Accordingly, Defendant’s motion to compel arbitration is
DENIED.
CONCLUSION:
For
the foregoing reasons, the Court decides the pending motion as follows:
1. Motion
to Compel Arbitration is DENIED.
Moving party is to give notice.
IT IS SO ORDERED.
Dated: October 2, 2024 __________________________________ Upinder
S. Kalra
Judge of the Superior Court
[1]
Defendant then seeks to enforce the 2003 Mandatory Arbitration Agreement on
reply. They also analyze the 2002 Handbook to explain the superseding clause in
the 2023 Agreement. Then they return to the 2021 Agreement.
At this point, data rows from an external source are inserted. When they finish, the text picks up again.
Relaxed crystal structures

Fe3Ni4 (I4/mmm), relaxed in r2SCAN:
{"group": "I4/mmm", "cell": {"a": 2.491, "c": 24.991}, "sites": [["Fe", "2a", 0, 0, 0], ["Fe", "4e", 0, 0, 0.2888], ["Ni", "4e", 0, 0, 0.1398], ["Ni", "4e", 0, 0, 0.4292]]}
Nb -7.969 11.352 -2.799
Ta -3.977 11.357 -2.806
Ta -3.969 5.531 -2.697
O -4 7.07 -1.557
O -0.054 4.26 -1.517
O -7.955 7.075 -1.512
O -0.021 7.083 -1.517
O -7.966 9.931 -1.515
O -3.989 9.937 -1.492
O -0.028 9.909 -1.517
O -11.942 9.955 -1.46
O -11.95 12.814 -1.527
O -7.973 12.765 -1.51
O -3.989 12.759 -1.487
O -3.952 4.217 -1.41
O -2.016 2.798 -0.06
O -9.977 8.505 -0.1
O -5.964 8.504 -0.103
O -2.014 8.503 -0.103
K -6 5.681 0.01
K -1.969 5.687 0.025
Ta -11.96 8.527 0.036
Ta -3.977 8.518 0.038
K -9.937 11.332 -0.046
K -5.996 11.329 -0.041
K -1.967 11.332 -0.036
Ta -3.964 2.831 0.057
Nb -7.966 8.51 0.056
O -7.967 7.097 1.342
O -3.99 7.085 1.328
O -7.975 9.932 1.333
O -3.99 4.211 1.381
O -11.924 9.871 1.428
O -3.99 9.922 1.357
O -5.968 5.665 2.718
K -9.93 8.465 2.82
K -6.002 8.507 2.788
Nb -7.94 5.675 2.938
O -7.983 7.105 4.178

O in place of one K atom (K15Nb8O49Ta8, charge -1), loosely relaxed in r2SCAN:
80
Lattice="-7.9606 5.6756 -5.688 -7.9606 5.6756 5.688 7.9606 5.6756 -5.688" pbc="T T T"
O -2 11.332 -8.614
Ta -3.968 11.344 -8.49
O -3.972 9.931 -7.162
O 0.008 9.927 -7.19
O -3.967 12.753 -7.17
O -1.991 8.507 -5.768
O 2.012 8.514 -5.765
O -5.938 14.117 -5.753
K 5.932 5.661 -5.673
Ta -3.991 8.474 -5.652
O -5.948 8.564 -5.721
K -1.988 11.342 -5.696
K -5.945 11.362 -5.684
Nb -7.926 14.243 -5.671
Nb 0.008 8.488 -5.622
Nb -7.927 8.538 -5.545
O -7.971 15.635 -4.375
O -3.953 7.102 -4.31
O 0.01 7.104 -4.318
O 3.989 7.096 -4.327
O -3.937 9.921 -4.314
O 0.013 9.93 -4.328
O -7.96 9.986 -4.349
O -7.949 12.792 -4.294
O -3.941 12.768 -4.317
O -8.008 7.199 -4.221
O -5.952 5.667 -2.915
O -1.998 5.657 -2.937
O 2.013 5.657 -2.935
K -2.015 8.468 -2.861
K 2.032 8.47 -2.859
O -5.935 11.346 -2.915
O -9.964 11.354 -2.905
K -9.943 14.193 -2.862
K -5.962 14.196 -2.865
Nb 0.001 5.646 -2.753
Nb -7.937 5.668 -2.798
Ta -3.994 5.668 -2.84
K -9.955 8.517 -2.827
K -5.954 8.511 -2.83
Ta -11.968 11.348 -2.782
Ta -3.98 11.348 -2.822
Nb 0.033 11.264 -2.797
Nb -7.975 11.391 -2.79
O -1.941 11.361 -2.849
O 0.068 1.726 -1.681
O -0.01 9.628 -1.64
O 0.002 4.247 -1.473
O -3.973 4.259 -1.483
O -7.952 7.071 -1.489
O -3.976 7.073 -1.488
O -11.934 9.92 -1.482
O -7.947 9.941 -1.51
O -3.961 9.934 -1.48
O -11.935 12.774 -1.481
O -7.945 12.776 -1.464
O -3.969 12.758 -1.481
O 0.008 6.991 -1.433
O -1.983 2.824 -0.082
O -9.959 8.505 -0.089
O -5.947 8.496 -0.086
O -1.999 8.481 -0.072
Ta -3.955 2.84 0.031
K -5.95 5.665 -0.029
K -1.994 5.686 0.001
Ta -11.949 8.543 0.034
Ta -3.958 8.497 0.03
K -9.955 11.336 -0.004
K -5.958 11.335 -0.006
Nb -7.954 8.49 0.068
O -7.959 7.062 1.329
O -7.951 9.908 1.347
O -3.951 4.239 1.368
O -3.967 7.094 1.37
O -11.918 9.907 1.38
O -3.971 9.913 1.359
O -5.939 5.661 2.662
K -9.975 8.519 2.823
K -5.9 8.533 2.811
O -7.583 6.153 4.759

O in place of one K atom (K15Nb8O49Ta8, charge -3), loosely relaxed in r2SCAN:
80
Lattice="-7.9606 5.6756 -5.688 -7.9606 5.6756 5.688 7.9606 5.6756 -5.688" pbc="T T T"
O -1.943 11.394 -8.652
O -3.938 9.927 -7.167
O 0.026 9.894 -7.149
O -3.953 12.769 -7.146
Ta -3.958 8.458 -5.753
Nb 0.043 8.506 -5.824
K -5.971 11.316 -5.784
K -1.933 11.319 -5.792
O -2.017 8.51 -5.723
O 2.065 8.513 -5.73
O -5.947 8.561 -5.709
O -5.938 14.125 -5.703
Nb -7.86 8.151 -5.565
O -7.542 6.214 -5.177
O -7.924 10.013 -4.392
O -3.957 7.098 -4.303
O 0.025 7.103 -4.32
O 3.994 7.083 -4.32
O -3.973 9.932 -4.318
O 0.014 9.939 -4.302
O -7.949 12.738 -4.31
O -3.972 12.758 -4.304
O -8.007 15.425 -4.224
O -8.018 7.743 -3.627
Nb -7.869 5.802 -3.226
Nb -7.947 11.317 -3.029
Ta -3.955 11.355 -2.952
Nb 0.036 5.578 -2.887
Ta -3.96 5.651 -2.938
O -2.014 5.693 -2.893
O 2.063 5.685 -2.891
Ta 4.03 5.653 -2.911
K -1.926 8.486 -2.932
K 1.969 8.493 -2.927
O -2.011 11.314 -2.888
K -9.908 14.184 -2.893
K -5.976 14.194 -2.901
O -5.942 5.695 -2.832
K -10.112 8.583 -2.829
K -5.818 8.568 -2.839
O -9.964 11.335 -2.849
O -5.934 11.34 -2.848
O -3.928 4.241 -1.47
O 0.026 4.263 -1.518
O -3.97 7.079 -1.456
O 0.018 7.1 -1.459
O -11.947 9.926 -1.452
O -7.946 9.872 -1.495
O -3.959 9.91 -1.455
O -0.027 9.901 -1.474
O -7.942 12.744 -1.456
O -11.923 12.784 -1.48
O -3.95 12.767 -1.468
O -7.928 7 -1.345
Nb -7.948 8.46 -0.171
Ta -3.922 2.812 -0.065
K -5.972 5.636 -0.087
K -1.933 5.624 -0.089
Ta -11.951 8.544 -0.077
Ta -3.954 8.491 -0.077
Nb 0.038 8.562 -0.113
K -9.895 11.344 -0.057
K -5.983 11.341 -0.056
K -2.046 11.271 -0.138
O -1.941 2.754 0.01
O -9.97 8.509 -0.013
O -5.932 8.505 -0.003
O -2.003 8.463 -0.026
O -3.954 4.26 1.38
O -7.951 7.072 1.376
O -3.973 7.076 1.393
O -11.926 9.913 1.4
O -7.944 9.937 1.366
O -3.946 9.924 1.384
Nb -7.926 5.709 2.749
O -5.938 5.655 2.792
Ta -3.988 5.683 2.787
K -9.905 8.516 2.789
K -5.982 8.509 2.803
O -8.017 7.176 4.054

O in place of one Ta atom (K16Nb8O49Ta7, charge -1), loosely relaxed in r2SCAN:
80
Lattice="-7.9606 5.6756 -5.688 -7.9606 5.6756 5.688 7.9606 5.6756 -5.688" pbc="T T T"
K 2.036 8.604 -8.571
O -2.039 11.344 -8.638
Ta -3.991 11.348 -8.416
O -3.974 9.932 -7.189
O -0.049 9.917 -7.18
O -3.975 12.761 -7.192
O -5.979 8.518 -5.775
O -1.979 8.515 -5.77
O 2.052 8.581 -5.844
O -5.981 14.173 -5.777
Nb -7.942 8.548 -5.66
Nb -0.017 8.546 -5.657
K -5.976 11.347 -5.704
K -1.987 11.348 -5.702
Nb -7.942 14.152 -5.659
K -5.893 5.673 -5.577
K -2.076 5.672 -5.579
Ta 3.98 8.421 -5.577
Ta -3.98 8.478 -5.628
O -8.026 7.107 -4.37
O 0.078 7.111 -4.371
O -3.985 7.193 -4.382
O -8.028 15.59 -4.372
O 3.988 7.081 -4.332
O -7.971 9.93 -4.339
O 0.014 9.931 -4.34
O -3.979 9.961 -4.323
O -3.979 12.732 -4.324
O -7.97 12.768 -4.338
O 2.061 5.667 -2.95
K -2.038 2.928 -2.884
O -6.11 5.677 -2.884
O -1.842 5.673 -2.915
K -5.93 8.43 -2.882
K -2.033 8.429 -2.882
O -9.962 11.346 -2.933
O -5.959 11.346 -2.921
O -2.001 11.347 -2.922
Ta -3.984 11.354 -2.868
Nb -7.957 5.677 -2.828
Nb -0.031 5.677 -2.827
K -9.944 8.512 -2.848
K 1.982 8.51 -2.848
Ta -11.946 11.352 -2.813
Nb -7.964 11.351 -2.771
Nb -0.004 11.35 -2.772
K -9.942 14.183 -2.846
O -4.043 5.676 -2.273
O 0.046 4.238 -1.489
O -3.973 4.57 -1.534
O -3.967 6.777 -1.534
O -8.014 7.106 -1.496
O 0.047 7.109 -1.492
O -11.941 9.932 -1.511
O -7.946 9.93 -1.499
O -3.979 9.897 -1.494
O -0.014 9.929 -1.501
O -11.941 12.764 -1.507
O -7.945 12.768 -1.501
O -3.98 12.8 -1.495
O -2.05 2.904 -0.156
O -5.909 8.436 -0.163
O -2.05 8.436 -0.16
O -9.939 8.503 -0.083
K -6.001 5.676 -0.019
K -1.958 5.675 -0.018
Ta -11.941 8.542 0.049
Nb -7.977 8.48 0.032
K -5.984 11.352 -0.032
K -1.975 11.351 -0.035
Ta -3.98 8.607 0.104
O -3.98 4.241 1.343
O -7.947 7.091 1.348
O -3.981 7.109 1.347
O -11.945 9.824 1.294
O -7.879 9.91 1.315
O -3.972 9.94 1.349
O -5.958 5.67 2.754
K -5.981 8.511 2.842
O -7.973 7.09 4.189

O in place of one Ta atom (K16Nb8O49Ta7, charge -3), loosely relaxed in r2SCAN:
80
Lattice="-7.9606 5.6756 -5.688 -7.9606 5.6756 5.688 7.9606 5.6756 -5.688" pbc="T T T"
O -2.074 11.35 -8.728
K -2.001 8.52 -8.539
K 2.088 8.694 -8.55
Ta -3.997 11.353 -8.492
Nb -0.016 11.352 -8.483
O -0.055 9.92 -7.167
O -3.981 9.952 -7.214
O -3.982 12.753 -7.213
O -5.979 8.521 -5.78
O -1.981 8.528 -5.783
O 2.024 8.588 -5.827
O -5.979 14.178 -5.778
K -5.965 11.351 -5.712
K -2.008 11.352 -5.708
K -5.878 5.676 -5.608
K -2.099 5.676 -5.562
Nb -7.958 8.539 -5.626
Ta -3.987 8.492 -5.647
Nb -0.015 8.54 -5.632
Nb -7.958 14.166 -5.627
O -8.06 7.133 -4.367
O 0.08 7.125 -4.371
O 3.96 7.141 -4.362
O -3.979 7.216 -4.398
O -8.062 15.571 -4.368
O -7.951 9.94 -4.321
O -0.002 9.94 -4.324
O -3.983 9.978 -4.334
O -3.983 12.724 -4.332
O -7.95 12.762 -4.32
O -6.221 5.673 -3.114
O -1.808 5.673 -3.008
O 2.05 5.675 -3.016
K -2.075 2.998 -2.867
K -5.872 8.333 -2.864
K -2.072 8.357 -2.869
K -9.961 8.509 -2.85
O -9.953 11.349 -2.907
O -5.957 11.347 -2.913
O -2.006 11.348 -2.914
Ta -3.986 11.354 -2.858
K 1.988 2.847 -2.847
Nb -0.038 5.676 -2.789
K 1.988 8.506 -2.847
Ta -11.942 11.353 -2.814
Nb -7.953 11.353 -2.752
Nb -0.016 11.353 -2.75
O -4.361 5.688 -1.82
O 0.048 4.239 -1.478
O -8.017 7.108 -1.481
O 0.047 7.114 -1.479
O -11.937 9.935 -1.487
O -7.94 9.929 -1.49
O -3.984 9.899 -1.501
O -0.014 9.93 -1.492
O -11.937 12.77 -1.491
O -7.94 12.774 -1.492
O -3.985 12.801 -1.502
O -3.757 4.444 -1.298
O -3.736 6.908 -1.307
O -2.018 2.858 -0.105
O -5.935 8.43 -0.142
O -9.941 8.495 -0.093
O -2.019 8.49 -0.103
Ta -3.983 2.85 0.043
K -1.906 5.674 0.016
Ta -11.947 8.539 0.041
Ta -3.982 8.508 0.043
K -5.959 11.353 -0.022
K -2.015 11.353 -0.026
K -6.035 5.674 0.054
Nb -7.976 8.488 0.055
O -11.94 9.811 1.292
O -7.877 9.902 1.316
O -4.002 9.887 1.326
O -3.989 4.242 1.427
O -7.962 7.087 1.365
O -3.989 7.106 1.422
O -5.966 5.674 2.788
O -7.975 7.097 4.195

O in place of one Ta atom (K16Nb8O49Ta7, charge -5), loosely relaxed in r2SCAN:
80
Lattice="-7.9606 5.6756 -5.688 -7.9606 5.6756 5.688 7.9606 5.6756 -5.688" pbc="T T T"
K 2.08 8.653 -8.575
O -2.028 11.337 -8.622
K -2.001 8.534 -8.546
O -3.983 9.956 -7.185
O -3.986 12.755 -7.188
O -0.013 9.914 -7.131
O -5.982 8.565 -5.754
O -1.985 8.566 -5.752
O -5.982 14.174 -5.79
K 1.981 5.68 -5.682
K 5.974 5.677 -5.68
Nb 0.001 8.434 -5.731
Ta -3.982 8.509 -5.68
O 1.971 8.5 -5.655
K -5.96 11.347 -5.733
K -2.005 11.347 -5.733
K -5.857 5.673 -5.583
K -2.111 5.673 -5.581
Nb -7.971 14.179 -5.623
O -3.986 7.218 -4.435
O 3.977 7.033 -4.31
O -7.987 7.117 -4.33
O 0.021 7.115 -4.332
O -7.954 9.944 -4.298
O -0.01 9.945 -4.3
O -3.985 9.978 -4.316
O -7.965 12.762 -4.321
O -3.984 12.756 -4.311
O -7.999 15.586 -4.335
O -6.145 5.644 -3.019
O -1.818 5.638 -3.018
K 1.996 2.858 -2.858
K -2.087 2.979 -2.886
O 2.024 5.653 -2.942
K -2.102 8.337 -2.881
K -5.876 8.354 -2.889
K -9.965 8.481 -2.869
K 2 8.48 -2.87
Nb -7.958 11.257 -2.868
Nb -0.003 11.255 -2.869
O -9.959 11.38 -2.91
O -5.97 11.377 -2.9
O -1.997 11.377 -2.903
Nb -7.913 5.689 -2.782
Nb -0.052 5.688 -2.782
Ta 3.978 5.694 -2.842
Ta -3.979 11.365 -2.85
O -3.97 5.988 -1.759
O -3.985 3.865 -1.466
O -7.962 7.12 -1.453
O 0.004 7.122 -1.456
O -11.945 9.935 -1.536
O -7.966 9.938 -1.488
O -0.001 9.938 -1.488
O -3.983 9.969 -1.465
O -11.944 12.783 -1.512
O -7.963 12.77 -1.474
O 0.013 4.24 -1.441
O -4 7.331 -1.356
O -3.982 12.642 -1.411
K -5.885 5.65 -0.145
K -2.07 5.652 -0.134
O -9.948 8.498 -0.104
Ta -3.981 2.844 -0.017
O -1.977 2.827 0.032
Nb -0.004 2.758 -0.045
Ta -11.946 8.539 0.012
O -5.984 8.59 -0.027
Ta -3.988 8.59 0.009
O -1.986 8.575 -0.037
Nb -7.962 8.504 0.068
O -11.945 9.846 1.228
O -3.984 4.276 1.382
O -7.961 7.086 1.368
O -3.985 7.113 1.385
O -7.934 9.909 1.355
O -3.974 9.927 1.411
O -5.97 5.705 2.78
Ta -3.98 5.689 2.812
O -7.967 7.093 4.215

For the sake of
clarity and consistency, the court will limit its discussion to the 2021 and
2023 handbooks.
[2]
It is also improper. (Grey v. American
Management Services (2012) 204 Cal.App.4th 803, 807 [noting that the terms
of a final integrated contract “may not be contradicted by evidence of any
prior agreement or of a contemporaneous oral agreement.”]) Here, Plaintiff
agreed to “abide by” the 2023 Handbook’s “policies and procedures during [her]
employment and understand the consequences if [she does] not.” (DiFronzo Decl.,
Exhibit A.) Prior handbooks noted there was such a policy – some included the
rules in the policy and some noted there would be a separate agreement
forthcoming. (Barr Decl., Exhibits 2, 3.)